I have been observing that transformers quite often generates different qualitative outcomes on different hardware, despite using the same seed and the same configuration.

Shouldn’t it be the case that identical code with a fixed seed and identical configuration (batch_size, etc.) should produce identical results no matter the hardware?

For example here, @sshleifer gets a bleu score of 27.65 on his PR branch, whereas I get 27.84. The only difference is hardware.

Another example, we have been battling at finding hparams that will make CI happy with pl_glue_run.py test - I was getting acc/f1 of 1.0 on my hardware but CI was getting 0.5, despite multiple attempts to improve it. Two attempts were made (1, 2) but the test is currently still testing acc>0.25, so really we are just testing that the example runs.

I have seen a lot of others examples, these are just 2 recent ones I could easily point to.

Perhaps some of you have practical insights at how this can be improved.

Thank you.

1 Like

Different GPUs will often have different results in base operations starting at the 6th digit after the comma (from my experience). That may be enough to explain the difference?
Then maybe the number of GPU used/total batch size?

1 Like

Ah, that’s a great insight, @sgugger - thank you!

I know you mentioned, this is based on your experience, but perhaps you could recommend a good document to read about this?

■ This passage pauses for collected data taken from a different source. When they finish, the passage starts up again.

Relaxed structures: Fm-3m NaCl(100) on Fddd Sc2Se3(001)

8 cells of NaCl(100) on 3 of Sc2Se3(001), with [010] along [010]; the film is strained by +3.9% and −2.4% in the plane and +0.0% along its normal. The learned potential PET-MAD placed the film on the substrate, for up to three pairs of terminations. DFT then relaxed up to 6 Å on each side of the interface, with the rest of the substrate held and the rest of the film rigid, and the same atoms of each slab alone.

The interface (56 Cl, 56 Na, 48 Sc and 72 Se atoms), relaxed in r2SCAN+rVV10:
232
Lattice="8.8421 6.2713 0 -11.0931 6.2713 0 0 0 56" pbc="T T F"
Se -6.796 4.615 7.576
Se -0.151 4.615 7.576
Se 6.494 4.615 7.576
Se -8.749 7.925 7.578
Se -2.104 7.925 7.578
Se 4.541 7.925 7.578
Sc -2.227 3.141 7.949
Sc 4.418 3.141 7.949
Sc -0.03 9.412 7.949
Sc -5.549 3.138 9.434
Sc 1.096 3.138 9.434
Sc -7.771 6.277 9.444
Sc -1.126 6.277 9.444
Sc 5.519 6.277 9.444
Sc -3.352 9.409 9.434
Se -1.093 1.521 9.584
Se -3.359 4.755 9.587
Se 3.286 4.755 9.587
Se -5.541 7.792 9.584
Se 1.104 7.792 9.584
Se -1.162 11.027 9.587
Se 2.226 1.606 11.394
Se -6.671 4.666 11.394
Se -0.026 4.666 11.394
Se -2.222 7.877 11.394
Se 4.423 7.877 11.394
Se -4.474 10.938 11.394
Sc -2.225 3.136 11.487
Sc 4.42 3.136 11.487
Sc -0.028 9.408 11.487
Sc -5.547 3.136 13.342
Sc 1.099 3.136 13.342
Sc -3.349 9.407 13.342
Se -1.115 1.603 13.366
Se -3.333 4.668 13.366
Se 3.312 4.668 13.366
Se -5.563 7.875 13.366
Se 1.082 7.875 13.366
Se -1.136 10.939 13.366
Sc 0 0 15.226
Sc -4.448 6.271 15.226
Sc 2.197 6.271 15.226
Se 2.2 1.583 15.253
Sc -2.224 3.136 15.28
Sc 4.421 3.136 15.28
Se -6.647 4.688 15.253
Se -0.002 4.688 15.253
Se -2.248 7.855 15.253
Se 4.396 7.855 15.253
Sc -0.027 9.407 15.28
Se -4.45 10.959 15.253
Se -1.079 1.554 17.139
Se -3.369 4.718 17.139
Se 3.276 4.718 17.139
Se -5.527 7.825 17.139
Se 1.118 7.825 17.139
Se -1.172 10.989 17.139
Sc -5.547 3.136 17.163
Sc 1.099 3.136 17.163
Sc -3.349 9.407 17.163
Sc 0 0 19.093
Se 2.178 1.582 19.117
Se -6.626 4.689 19.117
Se 0.019 4.689 19.117
Sc -4.448 6.271 19.093
Sc 2.197 6.271 19.093
Se -2.27 7.853 19.117
Se 4.375 7.853 19.117
Se -4.429 10.961 19.117
Se -1.101 1.552 21.003
Sc -5.547 3.136 21.031
Sc 1.099 3.136 21.031
Se -3.347 4.719 21.003
Se 3.298 4.719 21.003
Sc -7.771 6.271 20.976
Sc -1.125 6.271 20.976
Sc 5.52 6.271 20.976
Se -5.549 7.824 21.003
Se 1.096 7.824 21.003
Sc -3.349 9.407 21.031
Se -1.15 10.99 21.003
Sc 0 0 22.914
Se -6.661 4.739 22.89
Se -0.016 4.739 22.89
Se 6.629 4.739 22.89
Sc -4.448 6.271 22.914
Sc 2.197 6.271 22.914
Se -8.88 7.804 22.89
Se -2.235 7.804 22.89
Se 4.41 7.804 22.89
Se -1.138 1.551 24.817
Se 3.311 4.756 24.83
Sc -7.767 6.258 24.786
Sc -1.126 6.27 24.822
Sc 5.515 6.283 24.786
Se -5.563 7.786 24.831
Se -1.112 10.988 24.815
Se -3.329 4.743 24.87
Se 1.077 7.798 24.873
Se 2.16 1.657 26.614
Se -4.409 10.882 26.611
Sc 4.421 3.135 26.68
Sc -2.25 12.54 26.7
Sc -2.233 3.113 26.793
Se -0.02 4.692 26.772
Se -6.715 4.762 26.804
Sc -4.472 6.264 26.809
Sc 2.22 6.276 26.811
Se -2.23 7.845 26.776
Se 4.464 7.777 26.806
Sc -0.017 9.423 26.796
Sc 5.667 6.061 28.448
Sc -7.915 6.476 28.45
Sc -1.126 6.264 28.514
Se -1.166 1.474 28.583
Se -3.27 4.733 28.635
Se 3.424 4.709 28.58
Se -5.676 7.833 28.583
Se 1.012 7.801 28.643
Se -1.081 11.063 28.582
Cl 6.348 5.075 30.799
Cl -8.617 7.429 30.814
Na -6.685 9.388 31.103
Na -2.257 12.503 31.109
Cl -1.133 6.233 31.158
Na 0.522 3.87 31.603
Na -3.391 4.63 31.609
Na 1.108 7.826 31.617
Na -2.807 8.56 31.621
Cl 3.278 9.364 31.801
Cl -1.682 2.375 31.895
Na -7.131 5.287 31.908
Cl 2.666 5.453 31.889
Cl -4.959 6.99 31.886
Na 4.831 7.164 31.913
Cl -0.62 10.082 31.886
Cl -6.692 9.356 34.395
Cl -2.273 12.492 34.397
Cl 0.536 3.847 34.48
Cl -3.333 4.671 34.508
Na -1.145 6.216 34.541
Na -5.026 7.016 34.549
Cl 1.038 7.772 34.507
Cl -2.829 8.589 34.481
Na 3.275 9.357 34.538
Na -1.676 2.296 34.553
Na 2.73 5.42 34.55
Cl -7.263 5.472 34.581
Cl 4.966 6.968 34.583
Na -8.903 7.787 34.564
Na -0.62 10.142 34.55
Na -4.484 10.925 34.567
Cl -1.691 2.299 37.306
Na 0.519 3.867 37.306
Na -3.359 4.651 37.306
Na -7.238 5.435 37.306
Cl 2.73 5.435 37.306
Cl -1.149 6.218 37.306
Cl -5.027 7.002 37.306
Na 4.94 7.002 37.306
Cl -8.906 7.786 37.306
Na 1.062 7.786 37.306
Na -2.817 8.57 37.306
Na -6.695 9.354 37.306
Cl 3.272 9.354 37.306
Cl -0.606 10.138 37.306
Cl -4.485 10.922 37.306
Na -2.274 12.49 37.306
Na -1.691 2.299 40.082
Cl 0.519 3.867 40.082
Cl -3.359 4.651 40.082
Cl -7.238 5.435 40.082
Na 2.73 5.435 40.082
Na -1.149 6.218 40.082
Na -5.027 7.002 40.082
Cl 4.94 7.002 40.082
Na -8.906 7.786 40.082
Cl 1.062 7.786 40.082
Cl -2.817 8.57 40.082
Cl -6.695 9.354 40.082
Na 3.272 9.354 40.082
Na -0.606 10.138 40.082
Na -4.485 10.922 40.082
Cl -2.274 12.49 40.082
Cl -1.691 2.299 42.858
Na 0.519 3.867 42.858
Na -3.359 4.651 42.858
Na -7.238 5.435 42.858
Cl 2.73 5.435 42.858
Cl -1.149 6.218 42.858
Cl -5.027 7.002 42.858
Na 4.94 7.002 42.858
Cl -8.906 7.786 42.858
Na 1.062 7.786 42.858
Na -2.817 8.57 42.858
Na -6.695 9.354 42.858
Cl 3.272 9.354 42.858
Cl -0.606 10.138 42.858
Cl -4.485 10.922 42.858
Na -2.274 12.49 42.858
Cl 0.523 3.869 45.621
Cl -3.356 4.653 45.621
Cl -7.234 5.437 45.621
Cl 4.944 7.005 45.621
Cl 1.065 7.789 45.621
Cl -2.813 8.572 45.621
Cl -6.692 9.356 45.621
Cl -2.271 12.492 45.621
Na -1.682 2.304 45.653
Na 2.739 5.44 45.653
Na -1.139 6.224 45.653
Na -5.018 7.008 45.653
Na -8.896 7.792 45.653
Na 3.282 9.359 45.653
Na -0.597 10.143 45.653
Na -4.475 10.927 45.653
Na 0.521 3.868 48.356
Na -3.357 4.652 48.356
Na -7.236 5.435 48.356
Na 4.942 7.003 48.356
Na 1.064 7.787 48.356
Na -2.815 8.571 48.356
Na -6.693 9.355 48.356
Na -2.272 12.491 48.356
Cl -1.689 2.298 48.462
Cl 2.732 5.434 48.462
Cl -1.146 6.218 48.462
Cl -5.025 7.002 48.462
Cl -8.903 7.786 48.462
Cl 3.275 9.354 48.462
Cl -0.604 10.138 48.462
Cl -4.482 10.921 48.462

The strained slab of Fm-3m NaCl(100) alone (56 Cl and 56 Na atoms), relaxed in r2SCAN+rVV10:
112
Lattice="8.8421 6.2713 0 -11.0931 6.2713 0 0 0 30.24" pbc="T T F"
Cl -1.702 2.28 6.74
Cl 2.723 5.414 6.746
Cl -1.157 6.197 6.745
Cl -5.038 6.985 6.744
Cl -8.917 7.766 6.746
Cl 3.263 9.336 6.747
Cl -0.618 10.115 6.745
Cl -4.498 10.905 6.744
Na 0.517 3.844 6.848
Na -3.365 4.628 6.848
Na -2.826 8.546 6.85
Na -7.251 5.408 6.853
Na 4.935 6.978 6.851
Na 1.051 7.763 6.853
Na -6.702 9.334 6.853
Na -2.284 12.468 6.851
Na -1.699 2.283 9.54
Na 2.728 5.413 9.546
Na -1.162 6.202 9.542
Na -5.041 6.983 9.54
Na -8.92 7.768 9.542
Na 3.26 9.339 9.543
Na -0.615 10.113 9.542
Na -4.496 10.907 9.54
Cl 0.508 3.849 9.579
Cl -3.372 4.634 9.579
Cl -7.251 5.418 9.582
Cl 4.932 6.986 9.581
Cl 1.051 7.769 9.58
Cl -2.83 8.551 9.58
Cl -6.71 9.339 9.583
Cl -2.286 12.471 9.579
Cl -1.705 2.283 12.344
Na 0.506 3.85 12.344
Na -3.373 4.634 12.344
Na -7.252 5.418 12.344
Cl 2.716 5.418 12.344
Cl -1.163 6.202 12.344
Cl -5.041 6.986 12.344
Na 4.927 6.986 12.344
Cl -8.919 7.77 12.344
Na 1.048 7.77 12.344
Na -2.83 8.554 12.344
Na -6.709 9.338 12.344
Cl 3.259 9.338 12.344
Cl -0.62 10.122 12.344
Cl -4.498 10.906 12.344
Na -2.288 12.473 12.344
Na -1.705 2.283 15.12
Cl 0.506 3.85 15.12
Cl -3.373 4.634 15.12
Cl -7.252 5.418 15.12
Na 2.716 5.418 15.12
Na -1.163 6.202 15.12
Na -5.041 6.986 15.12
Cl 4.927 6.986 15.12
Na -8.919 7.77 15.12
Cl 1.048 7.77 15.12
Cl -2.83 8.554 15.12
Cl -6.709 9.338 15.12
Na 3.259 9.338 15.12
Na -0.62 10.122 15.12
Na -4.498 10.906 15.12
Cl -2.288 12.473 15.12
Cl -1.705 2.283 17.896
Na 0.506 3.85 17.896
Na -3.373 4.634 17.896
Na -7.252 5.418 17.896
Cl 2.716 5.418 17.896
Cl -1.163 6.202 17.896
Cl -5.041 6.986 17.896
Na 4.927 6.986 17.896
Cl -8.919 7.77 17.896
Na 1.048 7.77 17.896
Na -2.83 8.554 17.896
Na -6.709 9.338 17.896
Cl 3.259 9.338 17.896
Cl -0.62 10.122 17.896
Cl -4.498 10.906 17.896
Na -2.288 12.473 17.896
Na -1.696 2.288 20.691
Cl 0.509 3.853 20.659
Cl -3.369 4.636 20.659
Cl -7.248 5.42 20.659
Na 2.726 5.423 20.691
Na -1.153 6.207 20.691
Na -5.032 6.991 20.691
Cl 4.93 6.988 20.659
Na -8.91 7.775 20.691
Cl 1.052 7.772 20.659
Cl -2.827 8.556 20.659
Cl -6.705 9.34 20.659
Na 3.268 9.343 20.691
Na -0.61 10.127 20.691
Na -4.489 10.911 20.691
Cl -2.284 12.476 20.659
Na 0.508 3.851 23.394
Na -3.371 4.635 23.394
Na -7.249 5.419 23.394
Na 4.929 6.987 23.394
Na 1.05 7.771 23.394
Na -2.828 8.555 23.394
Na -6.707 9.339 23.394
Na -2.286 12.474 23.394
Cl -1.702 2.282 23.5
Cl 2.719 5.418 23.5
Cl -1.16 6.202 23.5
Cl -5.038 6.986 23.5
Cl -8.917 7.769 23.5
Cl 3.261 9.337 23.5
Cl -0.617 10.121 23.5
Cl -4.496 10.905 23.5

It should be only on different GPUs, right? i.e. different CPUs won’t have this difference

Batch size is identical.

Indeed, different number of GPUs would make such an impact - but it should be easy to restrict to, say, one for comparison purposes.

The intention is to try and replicate the CI environment, with purchasing an identical GPU, so that the test results shown locally would be also the same on CI.

Note sure what setup of GPU the CI uses, maybe @sshleifer knows (for the slow tests only, normal tests don’t use any GPU). I know I got different results from the examples in the doc for instance (with the TensorFlow outputs that have lots of digits shown) but I don’t have any document in mind, it’s just from personal experience.

1 Like

github actions slow ci uses a v100 that we rent from aws. I even know how to ssh into it!

1 Like